**ACTIVITY:**
The lines to repeat are those below from the one containing "CoNi5Al2 (space group" down to the one containing "MnNi₆In (space group", both included; reproduce them exactly and nothing else.

**AVAILABLE DATA:**
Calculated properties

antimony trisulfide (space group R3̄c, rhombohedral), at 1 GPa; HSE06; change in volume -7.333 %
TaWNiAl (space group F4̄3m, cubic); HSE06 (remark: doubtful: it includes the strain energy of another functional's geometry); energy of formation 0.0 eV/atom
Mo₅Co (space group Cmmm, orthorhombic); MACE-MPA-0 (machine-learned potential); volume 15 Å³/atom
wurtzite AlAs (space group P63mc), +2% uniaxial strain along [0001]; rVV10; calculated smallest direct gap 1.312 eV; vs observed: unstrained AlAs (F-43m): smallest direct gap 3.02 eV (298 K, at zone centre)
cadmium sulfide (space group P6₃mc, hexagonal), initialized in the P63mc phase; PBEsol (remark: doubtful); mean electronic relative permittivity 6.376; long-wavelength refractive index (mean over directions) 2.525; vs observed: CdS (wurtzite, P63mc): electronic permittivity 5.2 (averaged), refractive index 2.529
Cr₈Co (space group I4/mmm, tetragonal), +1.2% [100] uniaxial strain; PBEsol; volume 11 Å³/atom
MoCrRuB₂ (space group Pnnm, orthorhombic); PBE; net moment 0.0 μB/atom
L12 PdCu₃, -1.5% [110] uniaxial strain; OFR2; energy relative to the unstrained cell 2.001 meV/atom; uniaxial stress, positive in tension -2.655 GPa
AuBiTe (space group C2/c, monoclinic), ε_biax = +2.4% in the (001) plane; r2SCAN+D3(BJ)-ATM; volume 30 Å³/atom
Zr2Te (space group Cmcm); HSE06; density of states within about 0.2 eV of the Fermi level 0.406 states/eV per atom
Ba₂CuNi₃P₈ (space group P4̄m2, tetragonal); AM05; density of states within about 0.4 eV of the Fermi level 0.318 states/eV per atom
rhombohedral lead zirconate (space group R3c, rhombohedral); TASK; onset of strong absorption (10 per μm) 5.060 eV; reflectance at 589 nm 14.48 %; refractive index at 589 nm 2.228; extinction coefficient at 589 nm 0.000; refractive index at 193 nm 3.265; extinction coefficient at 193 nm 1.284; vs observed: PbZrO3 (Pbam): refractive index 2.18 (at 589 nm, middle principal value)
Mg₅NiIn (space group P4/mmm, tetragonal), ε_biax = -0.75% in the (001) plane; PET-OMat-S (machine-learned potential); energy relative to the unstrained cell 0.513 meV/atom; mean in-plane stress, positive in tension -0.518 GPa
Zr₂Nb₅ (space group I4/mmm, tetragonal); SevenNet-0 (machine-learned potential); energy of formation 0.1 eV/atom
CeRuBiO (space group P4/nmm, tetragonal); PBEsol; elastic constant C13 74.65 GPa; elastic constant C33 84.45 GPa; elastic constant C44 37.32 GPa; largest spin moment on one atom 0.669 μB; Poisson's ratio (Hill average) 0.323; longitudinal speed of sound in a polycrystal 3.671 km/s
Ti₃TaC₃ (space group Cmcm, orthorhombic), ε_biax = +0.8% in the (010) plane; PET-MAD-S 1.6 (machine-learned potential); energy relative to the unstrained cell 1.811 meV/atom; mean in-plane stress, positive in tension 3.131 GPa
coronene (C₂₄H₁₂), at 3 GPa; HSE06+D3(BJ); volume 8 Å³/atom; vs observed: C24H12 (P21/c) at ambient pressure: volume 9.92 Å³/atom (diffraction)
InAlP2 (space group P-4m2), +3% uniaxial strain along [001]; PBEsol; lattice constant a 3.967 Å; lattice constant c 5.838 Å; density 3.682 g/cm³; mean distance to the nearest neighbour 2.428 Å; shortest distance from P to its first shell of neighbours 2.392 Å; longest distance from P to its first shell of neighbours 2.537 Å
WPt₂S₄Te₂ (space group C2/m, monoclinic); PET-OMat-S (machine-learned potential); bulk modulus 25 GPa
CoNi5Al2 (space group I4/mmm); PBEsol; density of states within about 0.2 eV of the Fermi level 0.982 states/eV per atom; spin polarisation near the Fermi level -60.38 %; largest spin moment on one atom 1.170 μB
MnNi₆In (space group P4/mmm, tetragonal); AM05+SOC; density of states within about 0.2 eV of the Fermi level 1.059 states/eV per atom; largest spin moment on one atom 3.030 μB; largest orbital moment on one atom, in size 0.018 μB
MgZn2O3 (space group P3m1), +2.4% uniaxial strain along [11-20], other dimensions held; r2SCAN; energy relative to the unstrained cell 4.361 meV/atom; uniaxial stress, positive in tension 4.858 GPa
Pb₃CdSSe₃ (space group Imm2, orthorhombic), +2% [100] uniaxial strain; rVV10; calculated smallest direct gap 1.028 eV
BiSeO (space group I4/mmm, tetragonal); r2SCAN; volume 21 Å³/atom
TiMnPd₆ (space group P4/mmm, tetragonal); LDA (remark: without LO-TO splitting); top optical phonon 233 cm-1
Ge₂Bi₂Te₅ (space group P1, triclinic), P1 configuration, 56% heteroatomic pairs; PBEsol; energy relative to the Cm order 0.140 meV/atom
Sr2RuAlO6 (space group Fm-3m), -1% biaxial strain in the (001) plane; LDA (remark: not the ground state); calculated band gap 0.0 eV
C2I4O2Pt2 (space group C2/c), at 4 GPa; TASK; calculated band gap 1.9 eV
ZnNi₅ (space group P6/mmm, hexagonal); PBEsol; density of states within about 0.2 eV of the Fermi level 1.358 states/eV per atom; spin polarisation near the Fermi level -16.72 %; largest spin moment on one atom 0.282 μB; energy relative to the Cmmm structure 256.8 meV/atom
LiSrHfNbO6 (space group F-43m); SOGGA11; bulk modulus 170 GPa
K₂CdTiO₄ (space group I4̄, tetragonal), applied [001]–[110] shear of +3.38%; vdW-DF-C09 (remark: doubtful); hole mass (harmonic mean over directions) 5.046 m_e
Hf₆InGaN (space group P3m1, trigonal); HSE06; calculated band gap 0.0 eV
---
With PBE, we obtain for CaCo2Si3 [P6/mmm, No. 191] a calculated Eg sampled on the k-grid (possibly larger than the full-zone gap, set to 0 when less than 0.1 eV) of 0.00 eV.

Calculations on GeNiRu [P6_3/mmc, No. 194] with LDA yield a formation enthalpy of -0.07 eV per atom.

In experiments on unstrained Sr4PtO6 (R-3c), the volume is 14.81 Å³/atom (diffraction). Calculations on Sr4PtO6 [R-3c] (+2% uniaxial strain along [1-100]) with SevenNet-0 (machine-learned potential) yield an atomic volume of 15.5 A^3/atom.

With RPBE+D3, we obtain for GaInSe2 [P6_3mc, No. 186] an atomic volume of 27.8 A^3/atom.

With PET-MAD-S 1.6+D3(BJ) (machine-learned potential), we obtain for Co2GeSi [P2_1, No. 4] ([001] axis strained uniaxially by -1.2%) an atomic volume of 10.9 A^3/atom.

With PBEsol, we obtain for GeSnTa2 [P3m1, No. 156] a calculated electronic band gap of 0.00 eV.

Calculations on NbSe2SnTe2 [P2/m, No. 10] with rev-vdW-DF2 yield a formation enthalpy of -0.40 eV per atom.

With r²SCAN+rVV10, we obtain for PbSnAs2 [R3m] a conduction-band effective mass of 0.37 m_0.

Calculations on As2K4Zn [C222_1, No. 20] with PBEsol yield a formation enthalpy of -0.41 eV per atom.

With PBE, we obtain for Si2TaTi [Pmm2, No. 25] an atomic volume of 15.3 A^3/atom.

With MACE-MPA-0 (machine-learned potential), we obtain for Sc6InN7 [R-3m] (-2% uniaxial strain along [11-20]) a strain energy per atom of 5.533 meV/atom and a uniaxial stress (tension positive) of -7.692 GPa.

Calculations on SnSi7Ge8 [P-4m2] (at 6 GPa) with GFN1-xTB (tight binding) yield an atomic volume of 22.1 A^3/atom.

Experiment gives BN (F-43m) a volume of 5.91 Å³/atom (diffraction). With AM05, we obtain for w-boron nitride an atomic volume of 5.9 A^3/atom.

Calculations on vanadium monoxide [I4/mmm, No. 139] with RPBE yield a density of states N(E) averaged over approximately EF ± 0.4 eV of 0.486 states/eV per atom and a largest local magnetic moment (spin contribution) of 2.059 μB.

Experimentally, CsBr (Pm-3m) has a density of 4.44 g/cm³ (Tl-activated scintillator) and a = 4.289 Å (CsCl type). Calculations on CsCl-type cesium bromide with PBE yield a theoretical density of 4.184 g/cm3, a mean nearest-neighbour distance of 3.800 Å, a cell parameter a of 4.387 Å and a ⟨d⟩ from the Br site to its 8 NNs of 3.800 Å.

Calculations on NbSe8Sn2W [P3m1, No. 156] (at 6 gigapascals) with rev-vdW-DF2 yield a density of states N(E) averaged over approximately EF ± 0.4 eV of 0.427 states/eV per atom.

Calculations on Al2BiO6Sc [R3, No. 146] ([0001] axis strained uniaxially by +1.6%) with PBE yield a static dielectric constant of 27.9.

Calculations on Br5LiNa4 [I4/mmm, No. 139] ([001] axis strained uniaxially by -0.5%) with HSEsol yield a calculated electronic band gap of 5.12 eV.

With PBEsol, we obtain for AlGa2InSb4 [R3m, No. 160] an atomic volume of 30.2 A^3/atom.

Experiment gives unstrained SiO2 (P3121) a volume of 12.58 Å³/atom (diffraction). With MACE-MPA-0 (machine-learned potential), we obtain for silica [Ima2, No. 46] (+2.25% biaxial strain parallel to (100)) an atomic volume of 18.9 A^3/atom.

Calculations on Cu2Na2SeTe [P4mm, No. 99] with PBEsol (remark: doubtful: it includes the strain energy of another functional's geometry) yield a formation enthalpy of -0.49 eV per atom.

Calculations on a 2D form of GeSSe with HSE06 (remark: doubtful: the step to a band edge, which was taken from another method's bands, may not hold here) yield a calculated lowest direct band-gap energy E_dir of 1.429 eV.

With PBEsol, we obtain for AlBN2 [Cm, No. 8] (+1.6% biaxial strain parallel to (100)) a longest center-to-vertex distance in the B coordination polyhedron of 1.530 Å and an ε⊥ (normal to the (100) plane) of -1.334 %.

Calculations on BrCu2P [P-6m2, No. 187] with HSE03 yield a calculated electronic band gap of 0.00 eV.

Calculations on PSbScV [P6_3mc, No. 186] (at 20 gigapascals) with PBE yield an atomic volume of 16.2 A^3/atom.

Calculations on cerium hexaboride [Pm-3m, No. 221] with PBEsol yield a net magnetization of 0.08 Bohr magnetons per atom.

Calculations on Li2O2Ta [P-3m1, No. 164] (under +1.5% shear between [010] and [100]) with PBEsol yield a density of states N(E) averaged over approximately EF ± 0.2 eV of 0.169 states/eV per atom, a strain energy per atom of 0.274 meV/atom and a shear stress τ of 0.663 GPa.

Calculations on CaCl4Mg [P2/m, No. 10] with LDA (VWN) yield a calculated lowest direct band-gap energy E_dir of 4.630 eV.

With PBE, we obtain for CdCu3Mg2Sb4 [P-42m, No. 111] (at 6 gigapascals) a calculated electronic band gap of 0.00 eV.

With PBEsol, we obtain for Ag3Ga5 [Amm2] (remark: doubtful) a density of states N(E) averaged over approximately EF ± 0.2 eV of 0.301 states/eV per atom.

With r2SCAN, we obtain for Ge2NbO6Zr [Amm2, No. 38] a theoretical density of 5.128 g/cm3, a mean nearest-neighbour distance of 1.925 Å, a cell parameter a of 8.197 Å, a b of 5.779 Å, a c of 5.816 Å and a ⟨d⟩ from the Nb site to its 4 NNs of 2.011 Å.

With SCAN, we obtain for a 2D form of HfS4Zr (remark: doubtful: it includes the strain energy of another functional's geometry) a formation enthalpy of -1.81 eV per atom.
---
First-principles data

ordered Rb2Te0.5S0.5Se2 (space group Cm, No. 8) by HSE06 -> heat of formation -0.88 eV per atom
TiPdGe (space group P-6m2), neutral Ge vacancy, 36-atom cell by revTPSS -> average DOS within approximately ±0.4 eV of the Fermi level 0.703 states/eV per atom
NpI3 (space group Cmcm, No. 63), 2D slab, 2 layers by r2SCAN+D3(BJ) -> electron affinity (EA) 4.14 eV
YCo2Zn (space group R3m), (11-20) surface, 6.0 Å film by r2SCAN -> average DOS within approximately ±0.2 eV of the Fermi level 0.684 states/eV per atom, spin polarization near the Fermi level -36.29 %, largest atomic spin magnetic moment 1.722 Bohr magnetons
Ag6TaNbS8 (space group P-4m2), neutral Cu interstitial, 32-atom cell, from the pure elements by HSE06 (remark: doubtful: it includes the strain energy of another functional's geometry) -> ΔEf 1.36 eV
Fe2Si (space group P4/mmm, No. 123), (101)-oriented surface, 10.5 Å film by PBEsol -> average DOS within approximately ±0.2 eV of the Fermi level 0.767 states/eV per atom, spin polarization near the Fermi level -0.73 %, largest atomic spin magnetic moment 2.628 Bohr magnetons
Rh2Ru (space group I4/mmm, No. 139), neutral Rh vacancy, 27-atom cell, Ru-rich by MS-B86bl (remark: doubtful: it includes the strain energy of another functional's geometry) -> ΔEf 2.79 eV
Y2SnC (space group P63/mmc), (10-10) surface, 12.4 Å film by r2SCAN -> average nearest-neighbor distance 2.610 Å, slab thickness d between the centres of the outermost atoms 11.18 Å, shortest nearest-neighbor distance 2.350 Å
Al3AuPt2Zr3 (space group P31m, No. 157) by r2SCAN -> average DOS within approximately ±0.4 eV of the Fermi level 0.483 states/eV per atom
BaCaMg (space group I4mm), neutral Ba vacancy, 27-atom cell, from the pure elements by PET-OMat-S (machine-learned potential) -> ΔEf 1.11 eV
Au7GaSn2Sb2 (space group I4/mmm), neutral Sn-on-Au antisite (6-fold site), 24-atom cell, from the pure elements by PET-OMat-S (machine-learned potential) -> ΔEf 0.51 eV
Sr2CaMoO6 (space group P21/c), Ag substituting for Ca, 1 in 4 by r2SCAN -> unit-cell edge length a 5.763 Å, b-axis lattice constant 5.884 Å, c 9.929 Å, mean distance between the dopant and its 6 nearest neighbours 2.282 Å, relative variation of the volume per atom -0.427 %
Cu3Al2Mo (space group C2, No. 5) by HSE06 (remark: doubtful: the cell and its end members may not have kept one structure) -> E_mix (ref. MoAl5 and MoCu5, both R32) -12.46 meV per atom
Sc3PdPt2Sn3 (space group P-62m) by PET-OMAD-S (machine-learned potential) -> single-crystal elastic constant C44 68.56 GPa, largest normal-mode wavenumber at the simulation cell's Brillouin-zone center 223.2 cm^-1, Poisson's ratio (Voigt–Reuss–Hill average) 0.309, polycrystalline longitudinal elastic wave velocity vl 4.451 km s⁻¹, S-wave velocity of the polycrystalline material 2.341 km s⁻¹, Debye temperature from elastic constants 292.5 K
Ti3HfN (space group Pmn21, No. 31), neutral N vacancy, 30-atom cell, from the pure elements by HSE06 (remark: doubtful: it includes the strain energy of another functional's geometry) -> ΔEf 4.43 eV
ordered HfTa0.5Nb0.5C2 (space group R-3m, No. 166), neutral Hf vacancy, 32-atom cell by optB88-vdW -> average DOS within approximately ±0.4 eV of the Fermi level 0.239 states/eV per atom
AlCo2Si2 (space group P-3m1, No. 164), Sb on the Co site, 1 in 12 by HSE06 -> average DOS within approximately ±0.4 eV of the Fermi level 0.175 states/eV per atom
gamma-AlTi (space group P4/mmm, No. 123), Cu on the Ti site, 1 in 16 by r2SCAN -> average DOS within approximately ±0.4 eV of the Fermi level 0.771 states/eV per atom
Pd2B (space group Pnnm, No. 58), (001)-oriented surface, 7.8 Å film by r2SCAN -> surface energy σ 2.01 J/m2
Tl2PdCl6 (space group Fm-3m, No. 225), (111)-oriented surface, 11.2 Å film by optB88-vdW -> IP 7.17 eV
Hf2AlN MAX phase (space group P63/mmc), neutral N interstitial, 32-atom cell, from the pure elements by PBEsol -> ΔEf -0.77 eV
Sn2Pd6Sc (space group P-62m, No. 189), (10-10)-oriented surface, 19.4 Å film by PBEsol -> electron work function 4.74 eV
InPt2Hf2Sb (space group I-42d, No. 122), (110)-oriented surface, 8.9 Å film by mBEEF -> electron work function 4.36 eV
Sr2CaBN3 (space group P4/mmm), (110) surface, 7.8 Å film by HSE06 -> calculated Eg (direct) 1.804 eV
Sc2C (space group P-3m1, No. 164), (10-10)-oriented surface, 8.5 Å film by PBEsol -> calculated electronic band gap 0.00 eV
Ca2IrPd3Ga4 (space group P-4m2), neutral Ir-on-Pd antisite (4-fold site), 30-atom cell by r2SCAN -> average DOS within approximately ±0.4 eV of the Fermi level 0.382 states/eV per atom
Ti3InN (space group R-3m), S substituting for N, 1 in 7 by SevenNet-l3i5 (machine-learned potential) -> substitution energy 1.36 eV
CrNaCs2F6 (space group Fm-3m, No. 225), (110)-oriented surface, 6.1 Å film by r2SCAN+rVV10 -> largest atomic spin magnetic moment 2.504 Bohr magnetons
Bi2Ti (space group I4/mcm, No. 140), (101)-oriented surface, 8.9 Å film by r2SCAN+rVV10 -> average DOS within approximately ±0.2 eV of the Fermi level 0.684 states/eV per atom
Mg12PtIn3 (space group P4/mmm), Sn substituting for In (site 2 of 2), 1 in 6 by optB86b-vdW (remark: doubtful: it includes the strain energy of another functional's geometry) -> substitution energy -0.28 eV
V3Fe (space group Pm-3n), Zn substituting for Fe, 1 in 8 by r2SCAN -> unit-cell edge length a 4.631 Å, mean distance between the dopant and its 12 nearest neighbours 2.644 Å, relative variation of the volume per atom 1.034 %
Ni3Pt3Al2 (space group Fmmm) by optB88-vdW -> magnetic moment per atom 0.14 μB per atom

**TASK SOLUTION:**
CoNi5Al2 (space group I4/mmm); PBEsol; density of states within about 0.2 eV of the Fermi level 0.982 states/eV per atom; spin polarisation near the Fermi level -60.38 %; largest spin moment on one atom 1.170 μB
MnNi₆In (space group P4/mmm, tetragonal); AM05+SOC; density of states within about 0.2 eV of the Fermi level 1.059 states/eV per atom; largest spin moment on one atom 3.030 μB; largest orbital moment on one atom, in size 0.018 μB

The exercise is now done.